--Josquin des Prez--
Josquin des Prez was one of the greatest Dutch composers. Born about 1450, he worked through much of his career in church positions. A student of Johan Ockeghem, a Flemish contrapuntist, he developed this considerably during his career. A singer in papal choirs under two popes, Josquin also spent time in Florence and Burgundy. One of his star pupils wrote a book of music methodology in which Josquin is described as 'princeps musicorum'. Josquin's contrapuntal style differs from straight polyphony in points of emphasis, but were universally admired in his time, and continue to be used in churches to this day. Josquin died in 1521
Plainchant is basically another word for chant of Gregorian or other styles, being monophonic and in free rhythm. The particular piece here, Pange lingua, was originally a hymn for the feast of Corpus Christi. The first track on this CD presents the plainchant version without embellishment; perhaps as one would have originally heard it in a medieval monastery.
--Missa Pange lingua--
This mass, set for four voices, was possibly Josquin's last mass setting of his long career. Likely dating as late as 1520 (it wasn't published until 1539), it is a mature piece, no longer chasing after musical puzzles to be solved, but rather free and flowing in form. Gustave Reese (quoted in the liner notes) describes it as a 'fantasy on a plainsong.' Soprano is highly used in this mass.
--Missa La sol fa re mi--
This mass is an earlier one, published in 1502, and sets the task of setting a mass based on medieval scales (think here 'Sound of Music' and the do-re-mi) - the pattern of five notes, A-G-F-D-E is evident throughout the parts of the mass, particularly in the tenor. This is a technical and sophisticated masterpiece.
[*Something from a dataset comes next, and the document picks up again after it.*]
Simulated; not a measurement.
{"series": "Ions by the loss of H from MH2(OSiMe3), in the gas", "what_changes": "the central atom, M", "about": "These values are gathered from the members' own records, and the series may have further members that aren't given here. A pair of members is compared in the methods that have both. The methods disagree on it if two put it in opposite orders, each by more than any stated margin, and it's otherwise too close to tell if one is within that margin. Signs are counted likewise. A percentage is null where the mean size is within the margin. Agreement between methods doesn't show that they're right.", "quantities": [{"quantity": "the threshold at 0 K of dissociative attachment, with the electron on what is lost, in eV", "methods_and_checks": ["A threshold is the least energy that an electron has to bring for the parts at rest, with no barrier or resonance calculated, and a negative one means that the step gives out energy. Single points in PySCF, in a triple-zeta basis with diffuse functions (quadruple zeta for CCSD(T)), on ωB97X-D3(BJ) structures, with a shared spin–orbit shift and, unless the value is vertical, zero-point energy. A member may never have been made. Thresholds of attachment aren't checked against measurements."], "members": [{"member": "e⁻ + BH2(OSiMe3) → BH(OSiMe3) + H⁻", "ωB97M-V": 3.62, "PBE0-D3(BJ)": 3.58, "r²SCAN-D4": 3.45, "B2GP-PLYP-D3(BJ)": 3.76, "CCSD(T)": 3.63}, {"member": "e⁻ + AlH2(OSiMe3) → AlH(OSiMe3) + H⁻", "ωB97M-V": 2.88, "PBE0-D3(BJ)": 2.78, "r²SCAN-D4": 2.71, "B2GP-PLYP-D3(BJ)": 2.99, "CCSD(T)": 2.87}, {"member": "e⁻ + GaH2(OSiMe3) → GaH(OSiMe3) + H⁻", "ωB97M-V": 2.56, "PBE0-D3(BJ)": 2.6, "r²SCAN-D4": 2.52, "B2GP-PLYP-D3(BJ)": 2.75, "CCSD(T)": 2.65}, {"member": "e⁻ + InH2(OSiMe3) → InH(OSiMe3) + H⁻", "ωB97M-V": 2.2, "PBE0-D3(BJ)": 2.2, "r²SCAN-D4": 2.1, "B2GP-PLYP-D3(BJ)": 2.31, "CCSD(T)": 2.22}, {"member": "e⁻ + SiH2(OSiMe3) → SiH(OSiMe3) + H⁻", "ωB97M-V": 1.52, "PBE0-D3(BJ)": 1.92, "r²SCAN-D4": 2.0, "B2GP-PLYP-D3(BJ)": 1.92, "CCSD(T)": 1.68}, {"member": "e⁻ + PH2(OSiMe3) → PH(OSiMe3) + H⁻", "ωB97M-V": 2.49, "PBE0-D3(BJ)": 2.52, "r²SCAN-D4": 2.42, "B2GP-PLYP-D3(BJ)": 2.64, "CCSD(T)": 2.53}, {"member": "e⁻ + AsH2(OSiMe3) → AsH(OSiMe3) + H⁻", "ωB97M-V": 2.14, "PBE0-D3(BJ)": 2.24, "r²SCAN-D4": 2.16, "B2GP-PLYP-D3(BJ)": 2.32, "CCSD(T)": 2.21}], "agreement": {"margin": 0.05, "all methods": {"on_each_member's_sign": {"agree": 7, "disagree": 0}, "on_each_pair's_order": {"agree": 20, "disagree": 1}}, "PBE0-D3(BJ) against ωB97M-V": {"on_each_member's_sign": {"agree": 7, "disagree": 0}, "on_each_pair's_order": {"agree": 20, "disagree": 0, "too_close_to_tell": 1}, "mean_difference": 0.0614, "mean_absolute_difference_as_percent_of_the_mean_size": 4.1, "mean_absolute_difference_in_changes_between_members_as_percent_of_their_mean_size": 22.4}, "r²SCAN-D4 against ωB97M-V": {"on_each_member's_sign": {"agree": 7, "disagree": 0}, "on_each_pair's_order": {"agree": 20, "disagree": 1}, "mean_difference": -0.00714, "mean_absolute_difference_as_percent_of_the_mean_size": 6.0, "mean_absolute_difference_in_changes_between_members_as_percent_of_their_mean_size": 29.4}, "B2GP-PLYP-D3(BJ) against ωB97M-V": {"on_each_member's_sign": {"agree": 7, "disagree": 0}, "on_each_pair's_order": {"agree": 20, "disagree": 0, "too_close_to_tell": 1}, "mean_difference": 0.183, "mean_absolute_difference_as_percent_of_the_mean_size": 7.4, "mean_absolute_difference_in_changes_between_members_as_percent_of_their_mean_size": 13.1}, "CCSD(T) against ωB97M-V": {"on_each_member's_sign": {"agree": 7, "disagree": 0}, "on_each_pair's_order": {"agree": 20, "disagree": 0, "too_close_to_tell": 1}, "mean_difference": 0.0543, "mean_absolute_difference_as_percent_of_the_mean_size": 2.3, "mean_absolute_difference_in_changes_between_members_as_percent_of_their_mean_size": 8.8}}}, {"quantity": "the threshold at 0 K of dissociative ionisation, in eV", "methods_and_checks": ["A threshold is the least energy that an electron has to bring for the parts at rest, with no barrier or resonance calculated, and a negative one means that the step gives out energy. Single points in PySCF, in a triple-zeta basis with diffuse functions (quadruple zeta for CCSD(T)), on ωB97X-D3(BJ) structures, with a shared spin–orbit shift and, unless the value is vertical, zero-point energy. A member may never have been made. The check that follows covers only the members that are marked as within it. On 16 measured thresholds of dissociative ionisation (of halomethanes, three hydrides and three carbonyls), ωB97M-V is off by a mean of 0.25 eV (2.1%), which passes the limit of 3% that was set beforehand, as do its trends."], "members": [{"member": "e⁻ + BH2(OSiMe3) → BH(OSiMe3)⁺ + H + 2 e⁻", "ωB97M-V": 9.86, "PBE0-D3(BJ)": 9.86, "r²SCAN-D4": 9.92, "B2GP-PLYP-D3(BJ)": 9.83, "CCSD(T)": 9.97}, {"member": "e⁻ + AlH2(OSiMe3) → AlH(OSiMe3)⁺ (rearranged) + H + 2 e⁻", "note": "AlH(OSiMe3)⁺ has 1 new Al–C contact at a bonding distance (2.08 Å) and 1 new Al–Si contact at a bonding distance (2.48 Å). So this value isn't comparable with an intact ion's.", "ωB97M-V": 9.96, "PBE0-D3(BJ)": 9.81, "r²SCAN-D4": 9.89, "B2GP-PLYP-D3(BJ)": 9.99, "CCSD(T)": 10.11}, {"member": "e⁻ + GaH2(OSiMe3) → GaH(OSiMe3)⁺ (rearranged) + H + 2 e⁻", "note": "GaH(OSiMe3)⁺ has 1 new Ga–Si contact at a bonding distance (2.61 Å). So this value isn't comparable with an intact ion's.", "ωB97M-V": 10.09, "PBE0-D3(BJ)": 9.95, "r²SCAN-D4": 10.04, "B2GP-PLYP-D3(BJ)": 10.07, "CCSD(T)": 10.21}, {"member": "e⁻ + InH2(OSiMe3) → InH(OSiMe3)⁺ + H + 2 e⁻", "ωB97M-V": 9.69, "PBE0-D3(BJ)": 9.53, "r²SCAN-D4": 9.59, "B2GP-PLYP-D3(BJ)": 9.57, "CCSD(T)": 9.72}, {"member": "e⁻ + SiH2(OSiMe3) → SiH(OSiMe3)⁺ + H + 2 e⁻", "ωB97M-V": 10.25, "PBE0-D3(BJ)": 10.3, "r²SCAN-D4": 10.36, "B2GP-PLYP-D3(BJ)": 10.27, "CCSD(T)": 10.44}, {"member": "e⁻ + PH2(OSiMe3) → PH(OSiMe3)⁺ + H + 2 e⁻", "ωB97M-V": 10.59, "PBE0-D3(BJ)": 10.64, "r²SCAN-D4": 10.69, "B2GP-PLYP-D3(BJ)": 10.57, "CCSD(T)": 10.68}, {"member": "e⁻ + AsH2(OSiMe3) → AsH(OSiMe3)⁺ + H + 2 e⁻", "ωB97M-V": 10.51, "PBE0-D3(BJ)": 10.49, "r²SCAN-D4": 10.54, "B2GP-PLYP-D3(BJ)": 10.43, "CCSD(T)": 10.56}], "agreement": {"margin": 0.05, "all methods": {"on_each_member's_sign": {"agree": 7, "disagree": 0}, "on_each_pair's_order": {"agree": 20, "disagree": 0, "too_close_to_tell": 1}}, "PBE0-D3(BJ) against ωB97M-V": {"on_each_member's_sign": {"agree": 7, "disagree": 0}, "on_each_pair's_order": {"agree": 20, "disagree": 0, "too_close_to_tell": 1}, "mean_difference": -0.0529, "mean_absolute_difference_as_percent_of_the_mean_size": 0.8, "mean_absolute_difference_in_changes_between_members_as_percent_of_their_mean_size": 27.3}, "r²SCAN-D4 against ωB97M-V": {"on_each_member's_sign": {"agree": 7, "disagree": 0}, "on_each_pair's_order": {"agree": 20, "disagree": 0, "too_close_to_tell": 1}, "mean_difference": 0.0114, "mean_absolute_difference_as_percent_of_the_mean_size": 0.7, "mean_absolute_difference_in_changes_between_members_as_percent_of_their_mean_size": 25.2}, "B2GP-PLYP-D3(BJ) against ωB97M-V": {"on_each_member's_sign": {"agree": 7, "disagree": 0}, "on_each_pair's_order": {"agree": 21, "disagree": 0}, "mean_difference": -0.0314, "mean_absolute_difference_as_percent_of_the_mean_size": 0.5, "mean_absolute_difference_in_changes_between_members_as_percent_of_their_mean_size": 15.4}, "CCSD(T) against ωB97M-V": {"on_each_member's_sign": {"agree": 7, "disagree": 0}, "on_each_pair's_order": {"agree": 21, "disagree": 0}, "mean_difference": 0.106, "mean_absolute_difference_as_percent_of_the_mean_size": 1.0, "mean_absolute_difference_in_changes_between_members_as_percent_of_their_mean_size": 16.6}}}, {"quantity": "the threshold at 0 K of dissociative attachment, with the electron on what remains, in eV", "methods_and_checks": ["A threshold is the least energy that an electron has to bring for the parts at rest, with no barrier or resonance calculated, and a negative one means that the step gives out energy. Single points in PySCF, in a triple-zeta basis with diffuse functions (quadruple zeta for CCSD(T)), on ωB97X-D3(BJ) structures, with a shared spin–orbit shift and, unless the value is vertical, zero-point energy. A member may never have been made. Thresholds of attachment aren't checked against measurements."], "members": [{"member": "e⁻ + BH2(OSiMe3) → BH(OSiMe3)⁻ (rearranged) + H", "note": "BH(OSiMe3)⁻ has 1 stretched or broken Si–O bond (2.89 Å) and 1 new B–Si contact at a bonding distance (2.07 Å). So this value isn't comparable with an intact ion's.", "ωB97M-V": 3.06, "PBE0-D3(BJ)": 2.87, "r²SCAN-D4": 2.93, "B2GP-PLYP-D3(BJ)": 3.04, "CCSD(T)": 3.0}, {"member": "e⁻ + AlH2(OSiMe3) → AlH(OSiMe3)⁻ + H", "ωB97M-V": 2.34, "PBE0-D3(BJ)": 2.24, "r²SCAN-D4": 2.35, "B2GP-PLYP-D3(BJ)": 2.39, "CCSD(T)": 2.31}, {"member": "e⁻ + GaH2(OSiMe3) → GaH(OSiMe3)⁻ + H", "ωB97M-V": 1.59, "PBE0-D3(BJ)": 1.58, "r²SCAN-D4": 1.63, "B2GP-PLYP-D3(BJ)": 1.65, "CCSD(T)": 1.63}, {"member": "e⁻ + InH2(OSiMe3) → InH(OSiMe3)⁻ + H", "ωB97M-V": 0.91, "PBE0-D3(BJ)": 0.84, "r²SCAN-D4": 0.85, "B2GP-PLYP-D3(BJ)": 0.81, "CCSD(T)": 0.83}, {"member": "e⁻ + SiH2(OSiMe3) → SiH(OSiMe3)⁻ + H", "ωB97M-V": 1.85, "PBE0-D3(BJ)": 1.86, "r²SCAN-D4": 1.92, "B2GP-PLYP-D3(BJ)": 1.95, "CCSD(T)": 1.87}, {"member": "e⁻ + PH2(OSiMe3) → PH(OSiMe3)⁻ + H", "ωB97M-V": 2.35, "PBE0-D3(BJ)": 2.33, "r²SCAN-D4": 2.32, "B2GP-PLYP-D3(BJ)": 2.36, "CCSD(T)": 2.31}, {"member": "e⁻ + AsH2(OSiMe3) → AsH(OSiMe3)⁻ + H", "ωB97M-V": 1.75, "PBE0-D3(BJ)": 1.76, "r²SCAN-D4": 1.77, "B2GP-PLYP-D3(BJ)": 1.76, "CCSD(T)": 1.74}], "agreement": {"margin": 0.05, "all methods": {"on_each_member's_sign": {"agree": 7, "disagree": 0}, "on_each_pair's_order": {"agree": 20, "disagree": 0, "too_close_to_tell": 1}}, "PBE0-D3(BJ) against ωB97M-V": {"on_each_member's_sign": {"agree": 7, "disagree": 0}, "on_each_pair's_order": {"agree": 20, "disagree": 0, "too_close_to_tell": 1}, "mean_difference": -0.0529, "mean_absolute_difference_as_percent_of_the_mean_size": 3.0, "mean_absolute_difference_in_changes_between_members_as_percent_of_their_mean_size": 10.3}, "r²SCAN-D4 against ωB97M-V": {"on_each_member's_sign": {"agree": 7, "disagree": 0}, "on_each_pair's_order": {"agree": 20, "disagree": 0, "too_close_to_tell": 1}, "mean_difference": -0.0114, "mean_absolute_difference_as_percent_of_the_mean_size": 2.6, "mean_absolute_difference_in_changes_between_members_as_percent_of_their_mean_size": 9.9}, "B2GP-PLYP-D3(BJ) against ωB97M-V": {"on_each_member's_sign": {"agree": 7, "disagree": 0}, "on_each_pair's_order": {"agree": 20, "disagree": 0, "too_close_to_tell": 1}, "mean_difference": 0.0157, "mean_absolute_difference_as_percent_of_the_mean_size": 2.5, "mean_absolute_difference_in_changes_between_members_as_percent_of_their_mean_size": 9.3}, "CCSD(T) against ωB97M-V": {"on_each_member's_sign": {"agree": 7, "disagree": 0}, "on_each_pair's_order": {"agree": 20, "disagree": 0, "too_close_to_tell": 1}, "mean_difference": -0.0229, "mean_absolute_difference_as_percent_of_the_mean_size": 2.0, "mean_absolute_difference_in_changes_between_members_as_percent_of_their_mean_size": 6.4}}}]}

All of these pieces are wonderfully performed, and taken together, they make a wonderful snapshot of Roman Catholic/high Anglican sensibility from the time of triumphant church, just before the Reformation (but still influencing high-church worship and music to this day). They also serve to show a wonderful history of development from the simple to the complex, and the virtues of the music at both stages.
Being internationally acclaimed, the Tallis Scholars' CDs typically present their commentary and texts in English, French, German and Italian; that is true of this disc, which unfortunately does not contain the text of the mass or the plainchant Pange lingua. The cover art also typically represents visual arts contemporary with the compositions - here it is The Deposition, painted circa 1510 - 1515, a piece by Gerard David, who was an historical contemporary of Josquin des Prez. One drawback is that there is little information on the Tallis Scholars or Peter Phillips in the booklet.
--The Tallis Scholars--
The Tallis Scholars, a favourite group of mine since the first time I heard them decades ago, are a group dedicated to the performance and preservation of the best of this type of music. A choral group of exceptional ability, I have been privileged to see them many times in public, and at almost every performance, their singing seems almost like a spiritual epiphany for me, one that defies explanation in words. Directed by Peter Phillips, the group consists of a small number of male and female singers who have trained themselves well to their task.
Their recordings are of a consistent quality that deserve more than five stars; this particular disc of pieces of plainchant and Josquin des Prez deserves a place of honour in the collection of anyone who loves choral music, liturgical music or Gregorian chant, classical music generally, or religious music. This particular recording was made at Merton College, Oxford, in 1986.